If the battery is full, the MPPT is throttled down to a value the Multiplus can convert into AC. I observed this very clear. So no load/current is going to the battery.
But to be able to output any energy of of the MPPT, the DC voltage between the MPPT and the busbar/DC-rail, has to rise at least a little bit, otherwise no current can flow. @Alexandra told you this already. Just imagine, no voltage difference, no current flow!
That's why the voltage at the Busbar is rising and unfortunately also the battery's voltage is rising and causing a un-wanted voltage rise. In my case this is rising from 55,2V to about 55,65V. The current into the battery is almost 0A.
So the system is behaving absolut correctly, it just has to somehow deal with the physics. ;)
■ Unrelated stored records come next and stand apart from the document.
Relaxed structures: Sc3Ga2N5

Films of Sc3Ga2N5 with (110) faces were cut to different thicknesses. Each has the bulk's composition, and bare surfaces. Indices refer to the conventional cell of the ordered crystal (I4/mmm). On the cubic axes of the simpler crystal in which Sc and Ga aren't told apart, (110) is of the type {100}. The in-plane lattice was held at the bulk's, and all atoms relaxed.

The (110) surface of Sc3Ga2N5 (I4/mmm), 4.4 Å film, relaxed in PBEsol (Quantum ESPRESSO):
20
Lattice="4.3941 0 0 -2.197 10.9487 0 0 0 15.2003" pbc="T T F"
Sc 2.197 0 6.499
N 2.197 2.181 6.518
N 0 4.346 6.543
Sc 2.197 4.339 6.515
Sc 0 6.609 6.515
N 2.197 6.603 6.543
N 0 8.768 6.518
N 0 0 6.559
Ga 0 2.187 6.662
Ga 2.197 8.761 6.662
Ga 2.197 2.187 8.538
Ga 0 8.761 8.538
N 2.197 0 8.641
Sc 0 0 8.701
N 0 2.181 8.683
Sc 0 4.339 8.685
N 2.197 4.346 8.658
N 0 6.603 8.658
Sc 2.197 6.609 8.685
N 2.197 8.768 8.683

The (110) surface of Sc3Ga2N5 (I4/mmm), 6.6 Å film, relaxed in PBEsol (Quantum ESPRESSO):
30
Lattice="4.3941 0 0 -2.197 10.9487 0 0 0 17.4005" pbc="T T F"
N 0 0 6.511
Sc 2.197 0 6.525
N 0 4.331 6.501
Sc 2.197 4.332 6.525
Sc 0 6.617 6.525
N 2.197 6.618 6.501
N 2.197 2.181 6.633
N 0 8.768 6.633
Ga 0 2.197 6.664
Ga 2.197 8.752 6.664
Sc 0 0 8.7
N 2.197 0 8.7
N 0 2.182 8.7
Ga 2.197 2.17 8.7
Sc 0 4.353 8.7
N 2.197 4.392 8.7
N 0 6.557 8.7
Sc 2.197 6.596 8.7
Ga 0 8.779 8.7
N 2.197 8.767 8.7
Ga 0 2.197 10.736
Ga 2.197 8.752 10.736
N 2.197 2.181 10.768
N 0 8.768 10.768
N 0 0 10.89
Sc 2.197 0 10.876
N 0 4.331 10.9
Sc 2.197 4.332 10.876
Sc 0 6.617 10.876
N 2.197 6.618 10.9

The (110) surface of Sc3Ga2N5 (I4/mmm), 8.8 Å film, relaxed in PBEsol (Quantum ESPRESSO):
40
Lattice="4.3941 0 0 -2.197 10.9487 0 0 0 19.6008" pbc="T T F"
N 0 0 6.533
Sc 2.197 0 6.523
N 0 4.324 6.508
Sc 2.197 4.329 6.517
Sc 0 6.62 6.517
N 2.197 6.624 6.508
N 2.197 2.177 6.637
N 0 8.771 6.637
Ga 0 2.193 6.693
Ga 2.197 8.756 6.693
Sc 0 0 8.717
N 2.197 0 8.685
Ga 2.197 2.181 8.7
Sc 0 4.349 8.704
N 2.197 4.374 8.677
N 0 6.575 8.677
Sc 2.197 6.6 8.704
Ga 0 8.767 8.7
N 0 2.186 8.757
N 2.197 8.763 8.757
N 2.197 2.186 10.844
N 0 8.763 10.844
N 0 0 10.916
Sc 2.197 0 10.884
Ga 0 2.181 10.901
Sc 2.197 4.349 10.896
N 0 4.374 10.924
Sc 0 6.6 10.896
N 2.197 6.575 10.924
Ga 2.197 8.767 10.901
Ga 2.197 2.193 12.907
Ga 0 8.756 12.907
N 0 2.177 12.964
N 2.197 8.771 12.964
Sc 0 0 13.077
N 2.197 0 13.067
Sc 0 4.329 13.084
N 2.197 4.324 13.092
N 0 6.624 13.092
Sc 2.197 6.62 13.084

Relaxed structures: LaPd4Cu

In LaPd4Cu, every Cu atom was replaced by Pt or Au. Each began in the structure of LaPd4Cu, and the atoms and the lattice relaxed within its symmetry.

LaPd4Cu (Cmmm), relaxed in PBEsol:
{"group": "Cmmm", "cell": {"a": 5.405, "b": 8.758, "c": 4.39}, "sites": [["Cu", "2c", 0, 0.5, 0.5], ["La", "2a", 0, 0, 0], ["Pd", "4f", 0.25, 0.25, 0.5], ["Pd", "4i", 0, 0.339, 0]]}

LaPd4Cu (Cmmm), relaxed in r2SCAN+SOC:
{"group": "Cmmm", "cell": {"a": 5.47, "b": 8.794, "c": 4.433}, "sites": [["Cu", "2c", 0, 0.5, 0.5], ["La", "2a", 0, 0, 0], ["Pd", "4f", 0.25, 0.25, 0.5], ["Pd", "4i", 0, 0.3396, 0]]}

LaPd4Cu (Cmmm), relaxed in HSE06:
{"group": "Cmmm", "cell": {"a": 5.491, "b": 8.766, "c": 4.473}, "sites": [["Cu", "2c", 0, 0.5, 0.5], ["La", "2a", 0, 0, 0], ["Pd", "4f", 0.25, 0.25, 0.5], ["Pd", "4i", 0, 0.3386, 0]]}

LaPd4Cu (Cmmm), relaxed in HSE12s+SOC:
{"group": "Cmmm", "cell": {"a": 5.498, "b": 8.75, "c": 4.481}, "sites": [["Cu", "2c", 0, 0.5, 0.5], ["La", "2a", 0, 0, 0], ["Pd", "4f", 0.25, 0.25, 0.5], ["Pd", "4i", 0, 0.3385, 0]]}

LaPd4Pt (Cmmm), relaxed in r2SCAN+SOC:
{"group": "Cmmm", "cell": {"a": 5.359, "b": 9.239, "c": 4.468}, "sites": [["La", "2a", 0, 0, 0], ["Pd", "4f", 0.25, 0.25, 0.5], ["Pd", "4i", 0, 0.3367, 0], ["Pt", "2c", 0, 0.5, 0.5]]}

LaPd4Pt (Cmmm), relaxed in HSE12s+SOC:
{"group": "Cmmm", "cell": {"a": 5.338, "b": 9.153, "c": 4.529}, "sites": [["La", "2a", 0, 0, 0], ["Pd", "4f", 0.25, 0.25, 0.5], ["Pd", "4i", 0, 0.3384, 0], ["Pt", "2c", 0, 0.5, 0.5]]}

LaPd4Au (Cmmm), relaxed in PBEsol:
{"group": "Cmmm", "cell": {"a": 5.308, "b": 9.313, "c": 4.471}, "sites": [["Au", "2c", 0, 0.5, 0.5], ["La", "2a", 0, 0, 0], ["Pd", "4f", 0.25, 0.25, 0.5], ["Pd", "4i", 0, 0.3266, 0]]}

LaPd4Au (Cmmm), relaxed in r2SCAN+SOC:
{"group": "Cmmm", "cell": {"a": 5.361, "b": 9.361, "c": 4.515}, "sites": [["Au", "2c", 0, 0.5, 0.5], ["La", "2a", 0, 0, 0], ["Pd", "4f", 0.25, 0.25, 0.5], ["Pd", "4i", 0, 0.3277, 0]]}

LaPd4Au (Cmmm), relaxed in HSE06:
{"group": "Cmmm", "cell": {"a": 5.39, "b": 9.318, "c": 4.546}, "sites": [["Au", "2c", 0, 0.5, 0.5], ["La", "2a", 0, 0, 0], ["Pd", "4f", 0.25, 0.25, 0.5], ["Pd", "4i", 0, 0.3289, 0]]}

LaPd4Au (Cmmm), relaxed in HSE12s+SOC:
{"group": "Cmmm", "cell": {"a": 5.4, "b": 9.282, "c": 4.547}, "sites": [["Au", "2c", 0, 0.5, 0.5], ["La", "2a", 0, 0, 0], ["Pd", "4f", 0.25, 0.25, 0.5], ["Pd", "4i", 0, 0.3304, 0]]}

LaPd4Au (Cmmm), held on the lattice of LaPd4Cu, relaxed in r2SCAN:
{"group": "Cmmm", "cell": {"a": 5.471, "b": 8.793, "c": 4.434}, "sites": [["Au", "2c", 0, 0.5, 0.5], ["La", "2a", 0, 0, 0], ["Pd", "4f", 0.25, 0.25, 0.5], ["Pd", "4i", 0, 0.3258, 0]]}

LaPd4Au (Cmmm), held on the lattice of LaPd4Cu, relaxed in PBEsol:
{"group": "Cmmm", "cell": {"a": 5.405, "b": 8.758, "c": 4.39}, "sites": [["Au", "2c", 0, 0.5, 0.5], ["La", "2a", 0, 0, 0], ["Pd", "4f", 0.25, 0.25, 0.5], ["Pd", "4i", 0, 0.3261, 0]]}

LaPd4Au (Cmmm), held on the lattice of LaPd4Cu, relaxed in r2SCAN+SOC:
{"group": "Cmmm", "cell": {"a": 5.47, "b": 8.794, "c": 4.433}, "sites": [["Au", "2c", 0, 0.5, 0.5], ["La", "2a", 0, 0, 0], ["Pd", "4f", 0.25, 0.25, 0.5], ["Pd", "4i", 0, 0.3266, 0]]}

LaPd4Au (Cmmm), held on the lattice of LaPd4Cu, relaxed in HSE06:
{"group": "Cmmm", "cell": {"a": 5.492, "b": 8.766, "c": 4.473}, "sites": [["Au", "2c", 0, 0.5, 0.5], ["La", "2a", 0, 0, 0], ["Pd", "4f", 0.25, 0.25, 0.5], ["Pd", "4i", 0, 0.3275, 0]]}

LaPd4Au (Cmmm), held on the lattice of LaPd4Cu, relaxed in HSE12s+SOC:
{"group": "Cmmm", "cell": {"a": 5.498, "b": 8.75, "c": 4.481}, "sites": [["Au", "2c", 0, 0.5, 0.5], ["La", "2a", 0, 0, 0], ["Pd", "4f", 0.25, 0.25, 0.5], ["Pd", "4i", 0, 0.3287, 0]]}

Attached two pictures showing how this looks like in my system with one 150/75 and one MP2 48/3000. As the peak is reached, the battery is full and only the excess is feed in. The MPPT produces only the amout the MP2 can take. With the effect described above.
CCL works fine, after the initial wobble after it turns on.
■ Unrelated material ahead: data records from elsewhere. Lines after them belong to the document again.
Relaxed crystal structures

LaAu (Pnma), relaxed in r2SCAN:
{"group": "Pnma", "cell": {"a": 7.648, "b": 4.871, "c": 5.929}, "sites": [["La", "4c", 0.1872, 0.25, 0.1456], ["Au", "4c", 0.0406, 0.25, 0.6506]]}

PtAu (R3m), relaxed in r2SCAN:
{"group": "R3m", "cell": {"a": 2.82, "c": 42.759}, "sites": [["Pt", "3a", 0, 0, 0], ["Pt", "3a", 0, 0, 0.7196], ["Pt", "3a", 0, 0, 0.4392], ["Au", "3a", 0, 0, 0.1615], ["Au", "3a", 0, 0, 0.5532], ["Au", "3a", 0, 0, 0.278]]}

PtAu (P4/mmm), relaxed in r2SCAN:
{"group": "P4/mmm", "cell": {"a": 2.839, "c": 12.207}, "sites": [["Pt", "1a", 0, 0, 0], ["Pt", "2h", 0.5, 0.5, 0.1559], ["Au", "2g", 0, 0, 0.3241], ["Au", "1d", 0.5, 0.5, 0.5]]}

PtAu (P3m1), relaxed in r2SCAN:
{"group": "P3m1", "cell": {"a": 2.833, "c": 18.843}, "sites": [["Pt", "1a", 0, 0, 0], ["Pt", "1c", "2/3", "1/3", 0.119], ["Pt", "1b", "1/3", "2/3", 0.2372], ["Pt", "1a", 0, 0, 0.3562], ["Au", "1c", "2/3", "1/3", 0.4819], ["Au", "1a", 0, 0, 0.6132], ["Au", "1c", "2/3", "1/3", 0.7447], ["Au", "1b", "1/3", "2/3", 0.8749]]}

TiAu (Pmma), relaxed in r2SCAN:
{"group": "Pmma", "cell": {"a": 4.604, "b": 2.975, "c": 4.924}, "sites": [["Ti", "2e", 0.25, 0, 0.3194], ["Au", "2f", 0.25, 0.5, 0.8238]]}

PtAu (P63mc), relaxed in r2SCAN:
{"group": "P6_3mc", "cell": {"a": 2.824, "c": 18.932}, "sites": [["Au", "2b", "1/3", "2/3", 0], ["Au", "2b", "1/3", "2/3", 0.6296], ["Pt", "2a", 0, 0, 0.2542], ["Pt", "2b", "1/3", "2/3", 0.3747]]}

PtAu (R3m), relaxed in r2SCAN:
{"group": "R3m", "cell": {"a": 2.835, "c": 84.753}, "sites": [["Pt", "3a", 0, 0, 0], ["Pt", "3a", 0, 0, 0.6932], ["Pt", "3a", 0, 0, 0.3861], ["Pt", "3a", 0, 0, 0.0789], ["Pt", "3a", 0, 0, 0.7718], ["Pt", "3a", 0, 0, 0.465], ["Au", "3a", 0, 0, 0.1595], ["Au", "3a", 0, 0, 0.522], ["Au", "3a", 0, 0, 0.218], ["Au", "3a", 0, 0, 0.914], ["Au", "3a", 0, 0, 0.6099], ["Au", "3a", 0, 0, 0.3056]]}

Relaxed structures: Si0.875Sn0.125/Si0.375Ge0.625 on Si0.875Sn0.125(001)

Each layer is strained to the substrate's lattice, and an alloy is one quasirandom cell.

A superlattice of the two layers (Ge28Si63Sn5), relaxed in r2SCAN:
96
Lattice="7.8758 0 0 0 7.8758 0 0 0 33.353" pbc="T T T"
Si 3.964 3.96 0.717
Si 7.854 3.971 0.692
Si 7.87 7.828 0.727
Si 3.949 7.84 0.75
Si 1.955 3.962 1.989
Si 5.926 3.961 2.083
Si 1.956 7.837 2.058
Si 5.926 7.837 2.092
Si 1.858 1.993 3.27
Si 6.024 1.963 3.375
Si 1.979 5.863 3.418
Si 5.902 5.897 3.488
Si 0.06 1.986 4.763
Sn 3.888 1.984 4.78
Si 0.033 5.877 4.773
Si 3.909 5.867 4.837
Si 0.144 7.86 6.055
Si 0.035 3.945 6.163
Si 3.785 7.764 6.207
Si 3.92 4.019 6.315
Sn 5.946 0.066 7.516
Si 5.957 3.886 7.524
Si 1.933 3.971 7.629
Si 1.916 7.833 7.619
Si 1.856 1.968 8.909
Si 6.036 2.098 9.007
Si 1.939 5.902 9.054
Sn 5.909 5.803 9.172
Si 0.037 2.003 10.423
Sn 3.917 1.996 10.427
Si 0.14 5.897 10.544
Si 3.78 5.892 10.563
Si 0.027 0.01 11.797
Si 0.059 3.947 11.845
Si 3.908 7.796 11.931
Si 3.881 4.029 11.981
Si 1.924 -0.001 13.233
Si 5.948 3.979 13.183
Si 5.947 7.846 13.173
Si 1.925 3.95 13.3
Si 1.848 1.956 14.549
Si 6.02 1.971 14.462
Si 1.936 5.931 14.632
Si 5.939 5.916 14.583
Si 3.954 5.925 15.938
Sn 3.955 1.961 15.958
Si 7.852 1.963 15.955
Si 7.857 5.923 15.977
Si 7.862 3.949 17.29
Si 7.836 7.874 17.329
Si 3.945 4.068 17.373
Si 3.972 7.754 17.414
Ge 5.922 3.949 18.722
Ge 1.948 3.997 18.702
Ge 1.949 7.825 18.723
Si 5.921 7.87 18.737
Si 5.904 1.95 20.072
Ge 1.97 1.982 20.092
Si 1.962 5.902 20.164
Ge 5.916 5.934 20.163
Ge 3.97 1.973 21.489
Ge 7.842 1.973 21.497
Si 3.913 5.904 21.505
Ge 0.031 5.904 21.575
Ge 3.963 3.961 22.924
Ge 3.93 7.855 22.902
Ge 0.008 0.02 22.963
Ge 7.851 3.919 22.984
Ge 1.988 0.034 24.382
Ge 1.987 3.905 24.381
Si 5.89 3.94 24.354
Ge 5.889 7.872 24.353
Si 2.004 1.967 25.792
Ge 5.872 1.997 25.762
Ge 1.997 5.909 25.794
Ge 5.878 5.877 25.763
Ge 0.026 1.97 27.169
Si 3.917 1.97 27.166
Si 3.95 5.903 27.189
Ge 7.863 5.903 27.193
Si 3.963 0.007 28.508
Si 3.934 3.928 28.503
Si 7.853 0.001 28.563
Si 0.007 3.934 28.559
Si 5.892 0.03 29.89
Ge 5.892 3.899 29.902
Ge 1.988 3.961 29.92
Ge 1.987 7.846 29.903
Si 5.902 1.932 31.29
Ge 1.976 1.959 31.326
Si 2.013 5.908 31.324
Ge 5.863 5.936 31.272
Ge 0.01 5.912 32.647
Ge 3.979 1.951 32.727
Ge 7.837 1.951 32.72
Si 3.932 5.911 32.714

Common misinterpretation that DVCC ignores CCL from the battery, it doesn't. It ignores manual overrides the user has set in DVCC. Two different things.
Not to what I have seen.
If I set the CCL to 10A in the DVCC settings while DC-PV feed-in is active and the batteries are being charged, it ignores the CCL settings and pushes everything coming from the MPPT to the batteries.
So yes, while batteries are charged from DC-PV and feed-in is active the CCL settings are ignored from the VenusOS/ESS/MP2 (which ever system actually limits the charge current).
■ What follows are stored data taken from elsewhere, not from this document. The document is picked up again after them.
Relaxed structures: Bi

Films of Bi with (11-20) faces were cut to different thicknesses. Each has the bulk's composition, and bare surfaces. The in-plane lattice was held at the bulk's, and all atoms relaxed.

The (11-20) surface of Bi (R-3m), 4.5 Å film, relaxed in PBEsol (VASP):
4
Lattice="6.5102 -0.0004 0 -0.2158 4.6742 0 0 0 15.2632" pbc="T T F"
Bi 4.774 0.004 6.666
Bi 1.52 4.67 6.666
Bi 1.411 2.341 8.597
Bi 4.883 2.333 8.597

The (11-20) surface of Bi (R-3m), 6.8 Å film, relaxed in PBEsol (VASP):
6
Lattice="6.5102 -0.0004 0 -0.2158 4.6742 0 0 0 17.5264" pbc="T T F"
Bi 4.675 0.069 6.625
Bi 1.619 4.605 6.625
Bi 1.438 2.27 8.763
Bi 4.856 2.404 8.763
Bi 4.675 0.069 10.901
Bi 1.619 4.605 10.901

The (11-20) surface of Bi (R-3m), 9.1 Å film, relaxed in PBEsol (VASP):
8
Lattice="6.5102 -0.0004 0 -0.2158 4.6742 0 0 0 19.7896" pbc="T T F"
Bi 1.745 0.077 6.613
Bi 4.549 4.597 6.613
Bi 4.876 2.234 8.569
Bi 1.418 2.439 8.569
Bi 4.781 0.102 11.221
Bi 1.513 4.572 11.221
Bi 1.402 2.26 13.176
Bi 4.893 2.414 13.176

The (11-20) surface of Bi (R-3m), 11.3 Å film, relaxed in PBEsol (VASP):
10
Lattice="6.5102 -0.0004 0 -0.2158 4.6742 0 0 0 22.0528" pbc="T T F"
Bi 4.711 0.086 6.66
Bi 1.583 4.588 6.66
Bi 1.427 2.256 8.714
Bi 4.867 2.418 8.714
Bi 4.711 0.086 11.026
Bi 1.584 4.588 11.026
Bi 1.427 2.256 13.339
Bi 4.867 2.418 13.339
Bi 4.711 0.086 15.392
Bi 1.583 4.588 15.392
Relaxed structures: NiTeS2

One point defect at a time was put into NiTeS2: S vacancy; Te vacancy. The perfect cell has 28 atoms. Its lattice was held, and the atoms relaxed.

NiTeS2 (R-3m), relaxed in PBEsol:
{"group": "R-3m", "cell": {"a": 3.412, "c": 22.708}, "sites": [["Ni", "3a", 0, 0, 0], ["S", "6c", 0, 0, 0.3838], ["Te", "3b", 0, 0, 0.5]]}

NiTeS2 (R-3m), relaxed in r2SCAN+SOC:
{"group": "R-3m", "cell": {"a": 3.455, "c": 22.902}, "sites": [["Ni", "3a", 0, 0, 0], ["S", "6c", 0, 0, 0.3843], ["Te", "3b", 0, 0, 0.5]]}

A neutral S vacancy in NiTeS2 (R-3m), 28-atom cell, relaxed in r2SCAN:
{"group": "R3", "cell": {"a": 9.137, "c": 22.869}, "sites": [["Ni", "3a", 0, 0, 0.4292], ["Ni", "9b", 0.0393, 0.8042, 0.0908], ["Ni", "9b", 0.1379, 0.4297, 0.4333], ["S", "3a", 0, 0, 0.0307], ["S", "9b", 0.0413, 0.822, 0.7208], ["S", "9b", 0.0645, 0.8219, 0.4819], ["S", "9b", 0.1481, 0.4379, 0.8064], ["S", "9b", 0.165, 0.4284, 0.0408], ["Te", "3a", 0, 0, 0.9259], ["Te", "9b", 0.0885, 0.857, 0.5905], ["Te", "9b", 0.2084, 0.776, 0.9362]]}

A neutral S vacancy in NiTeS2 (R-3m), 28-atom cell, relaxed in PBEsol:
{"group": "R3", "cell": {"a": 9.027, "c": 22.708}, "sites": [["Ni", "3a", 0, 0, 0.4293], ["Ni", "9b", 0.0425, 0.8065, 0.0918], ["Ni", "9b", 0.1371, 0.4258, 0.4306], ["S", "3a", 0, 0, 0.0356], ["S", "9b", 0.0424, 0.8203, 0.7192], ["S", "9b", 0.0586, 0.8162, 0.4802], ["S", "9b", 0.1468, 0.4342, 0.8076], ["S", "9b", 0.1582, 0.4292, 0.0425], ["Te", "3a", 0, 0, 0.9261], ["Te", "9b", 0.088, 0.8563, 0.5932], ["Te", "9b", 0.2123, 0.43, 0.9337]]}

A neutral S vacancy in NiTeS2 (R-3m), 28-atom cell, relaxed in r2SCAN+SOC:
{"group": "R3", "cell": {"a": 9.142, "c": 22.902}, "sites": [["Ni", "3a", 0, 0, 0.8577], ["Ni", "9b", 0.0392, 0.8043, 0.5194], ["Ni", "9b", 0.1377, 0.4293, 0.8617], ["S", "3a", 0, 0, 0.4595], ["S", "9b", 0.0413, 0.822, 0.1495], ["S", "9b", 0.0641, 0.8215, 0.9102], ["S", "9b", 0.148, 0.4379, 0.235], ["S", "9b", 0.1648, 0.4283, 0.4695], ["Te", "3a", 0, 0, 0.3541], ["Te", "9b", 0.0888, 0.8574, 0.0191], ["Te", "9b", 0.2087, 0.7764, 0.3648]]}

A neutral Te vacancy in NiTeS2 (R-3m), 28-atom cell, relaxed in r2SCAN:
{"group": "R-3", "cell": {"a": 9.137, "c": 22.869}, "sites": [["Ni", "3b", 0, 0, 0.5], ["Ni", "18f", 0.0506, 0.815, 0.1675], ["S", "6c", 0, 0, 0.1176], ["S", "18f", 0.0405, 0.8033, 0.5502], ["S", "18f", 0.0483, 0.802, 0.7824], ["Te", "18f", 0.025, 0.77, 0.6667]]}

A neutral Te vacancy in NiTeS2 (R-3m), 28-atom cell, relaxed in PBEsol:
{"group": "R-3", "cell": {"a": 9.027, "c": 22.708}, "sites": [["Ni", "3b", 0, 0, 0.5], ["Ni", "18f", 0.0495, 0.814, 0.1676], ["S", "6c", 0, 0, 0.1178], ["S", "18f", 0.0432, 0.805, 0.5497], ["S", "18f", 0.0486, 0.8033, 0.783], ["Te", "18f", 0.03, 0.7742, 0.6665]]}

A neutral Te vacancy in NiTeS2 (R-3m), 28-atom cell, relaxed in r2SCAN+SOC:
{"group": "R-3", "cell": {"a": 9.142, "c": 22.902}, "sites": [["Ni", "3b", 0, 0, 0.5], ["Ni", "18f", 0.0504, 0.8149, 0.1675], ["S", "6c", 0, 0, 0.1177], ["S", "18f", 0.0408, 0.8034, 0.55], ["S", "18f", 0.0483, 0.8023, 0.7824], ["Te", "18f", 0.0259, 0.7704, 0.6667]]}
Relaxed structures from a DFT study of the gas-phase oxidative addition CuCl + CH4 → CuH(CH3)Cl

They can include metastable forms and fragments. Learned potentials proposed many of the starting structures.

A free molecule (1 C, 1 Cl, 1 Cu and 4 H atoms, triplet), relaxed in ωB97X-D3(BJ):
7
pbc="F F F"
Cu 0.629 -0.731 0.356
C -0.469 0.822 -0.52
H -0.751 1.437 0.341
H -1.286 0.287 -1.016
H 0.327 1.215 -1.167
Cl -0.494 -1.744 1.828
H 2.043 -1.287 0.178

A free molecule (1 C, 1 Cl, 1 Cu and 4 H atoms, singlet), relaxed in ωB97X-D3(BJ):
7
pbc="F F F"
Cu 0.9 -0.652 0.174
C -0.543 0.744 -0.426
H -0.785 1.399 0.414
H -1.387 0.219 -0.879
H 0.22 1.126 -1.13
Cl -0.576 -1.372 1.527
H 2.172 -1.464 0.32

But I guess this is apparently intended behavior, or rather documented.
In most cases people are trying to manually lower the charge level below the CCL sent by the battery. This won't work.
I should mention, that I use a smart BMS that is also controlling the CCL. So I don't know if DVCC is working or not as the BMS might be the one controlling the current here... Definitely there is something different in our setups or configurations to show this different behaviour...
It seems what the system ignores is your 10A set in DVCC but not the CCL requested by the battery? The two figures are different.
F.
OK so I tested it
* disabled the DVCC defined CCL of 10A
* set lower levels for the CCL(max 20A) which is reported by the BMS by changing the values in the dbus-serialbattery config and reinstalling the "dbus-plugin"
For me, it was again the same behavior as before:
* if DC-PV Feedin is disabled, it honors the set CCL values by the BMS-system (dbus-serialbattery)
* when enabling DC-PV Feedin the CCL values set by the BMS are ignored and more than the defined Current is used (all the PV system has to offer)
My current workaround is that I have wrote a small node-red block, changing the Feed-In to disable when the battery is charging and enable when it's full.
Nonetheless, I would be happy if the system would work as implicitly expected ^^
What you are saying is contradicting what @nickdb is saying. According to him, CCL from the BMS is never ignored. I haven't experimented so I don't know who is right.
According to your screenshot, the BMS is asking for 14.07A as CCL. What is the MPPT supplying to the battery at that point with feed-in enabled and with feed-in disabled?
F.
We are still talking about excess DC feed in, right? Because the picture above is showing a situation where the battery is not full yet. Or you just want to show, that CCL is beeing ignored?
And I see, that your DVCC "Ladestrombegrenzung" is not activated. Please activate this and also select in the DVCC Menu the following:
I have set the DVCC CCL to a max of 75A in total. In parallel the BMS delivers the same limit until the battery gets full, then depending on the cell voltages the charge current is more and more reduced down to 0A. This is configured in the dbus-serialbattery config file.